Beyond the Edge 3D documentary review: because it’s there
Through gorgeous archival footage and new re-creations, thrillingly places us amidst the first successful summit of Everest in 1953, taking true advantage of 3D to offer us dazzling mountain vistas.
I’m “biast” (pro):
I’m “biast” (con): nothing
(what is this about? see my critic’s minifesto)
The avalanche on Everest last month that killed 16 Sherpas and shut down the climbing season for the year is the other bookend to what may turn out to be a brief window in human history that stretches back to only the 1920s: the era in which the tallest mountain on Earth was summitable. The earliest possible moment opened up when the right life-support technology came along; the melting of the ice on the mountain, on which much of the actually climbing actually happens, could signal the closing of the window.
This new documentary thrillingly re-creates the first successful summit in 1953, at a time when there had been numerous failed attempts and many deaths, and still no one was even sure if humans could survive at an altitude of 29,000 feet. Documentarian Leanne Pooley beautifully combines archival footage — including gorgeous color film shot by the members of the British expedition — with new and archival interviews and, most excitingly, with 3D re-creations of the “romantic quest” to get to one of the last great frontiers on the planet. As a kid, I remember being told that Edmund Hillary was the first man atop Everest, and I suppose I imagined one lone climber braving the elements on his own; it wasn’t until much much later that I learned that he was accompanied by Tenzing Norgay; and it wasn’t until I saw this film that I realized how incredibly huge that 1953 expedition was, or that it was months long.
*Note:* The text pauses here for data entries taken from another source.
{"formula": "amorphous SiO2 with 4.1 OH per nm²", "case": "reaction O-[C5H13O2Si]* + MoCl5 → O-MoCl4* + [C5H13O2Si]Cl at a full inhibitor layer of trimethoxy(propyl)silane (bound by Si(nPr)(OMe)3 + H* → SiC5H13O2* + CH4O; 2.8 per nm²), 1.45 nm² cell", "xc": "r²SCAN+rVV10", "remark": "not checked against measurements; one patch of a glass that a learned potential made; the separated products may be too high; the slab has a lower form", "net reaction energy with reactants and products at infinite separation [eV]": -0.26}
{"formula": "the gas-phase oxidative addition Co(CO)3 + HCl → CoHCl(CO)3", "xc": "CCSD(T)//ωB97X-D3(BJ)", "remark": "the same calculation in ωB97M-V missed its lab check on transition metals' reaction enthalpies; a large T1 diagnostic; the path may end in a higher isomer of the product", "ΔH_r(T = 298 K) [kJ/mol]": -78.1}
{"formula": "MgO", "case": "substitutional P impurity at the O site", "xc": "G0W0 from r²SCAN + r²SCAN relaxation energies", "remark": "the host's gap may be too narrow; not converged with the cell's size; not checked against measurements", "acceptor ionization energy (0/1-) [eV]": 3.94}
{"formula": "zincblende Al0.75Sc0.25N with 8.33% Gd cation substitution", "case": "stress-free, one quasi-random Al32Sc12Gd4N48 cell", "xc": "DFT (PBEsol)", "remark": "not checked against measurements", "energy relative to the wurtzite phase [meV per formula unit]": 107.7}
{"formula": "CH3OH(ads) → CH3O(ads) + H(ads) on Mo(110) at a PhEt precoverage of 1.7 nm⁻²", "case": "1.75 nm² cell, PhEt: ethylbenzene", "xc": "RPBE//rev-vdW-DF2", "remark": "not checked against measurements; the search may have missed a lower arrangement of the layer", "ΔE of reaction with adsorbates at infinite separation [eV]": -1.35}
{"formula": "gas-phase reaction Zr(NHiPr)(NMe2)3 → Zr(NH2)(NMe2)3 + propene", "xc": "r²SCAN-D4//PBE0-D3(BJ)", "remark": "not checked against measurements", "298 K reaction enthalpy [kJ/mol]": 71.7}
{"formula": "the gas-phase dissociation ZrEtCl3 → ZrEtCl2 + Cl", "xc": "r²SCAN-D4//ωB97X-D3(BJ)", "remark": "not checked against measurements", "BDE at 0 K [eV]": 5.08}
{"formula": "reduced-density amorphous InGaZnO4 (ρ = 5.53 g cm⁻³)", "case": "O atom (bonded to 4 In at 2.09 to 2.21 Å), defect-free, quenched sample 7", "xc": "LAK on r²SCAN geometries", "remark": "such values missed their lab check; a learned potential made the glass", "NQCC C_Q for ¹⁷O [MHz]": -1.54}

There’s some slyly funny cultural commentary to be found here: slid in among all the “last hurrah of the British empire” rah-rah is the observation that New Zealander — read: colonial — Hillary (and the other New Zealander on the team) had a lot more drive and mountaineering experience than the English public-school boys who made up the rest of the expedition. And there’s enormous respect for the hard work the Sherpas do as porters hauling supplies through unforgiving territory, and for Tenzing, who was actually a mountaineer with, we’re told, a hunger to get to the top of Everest in a way that made him a true partner in spirit as well as physical effort for Hillary.
Pooley’s re-created footage — shot in New Zealand’s Southern Alps, with actors Chad Moffitt as Hillary and Sonam Sherpa as Tenzing — offers some dizzying mountain vistas that take true advantage of 3D, and are probably the closest any of us will ever come to experiencing such remote geographical extremes. But there’s something even more ineffably electrifying about the black-and-white photos Hillary took at the top of the world. Seeing those on a big screen left me with a lump in my throat as big as a mountain.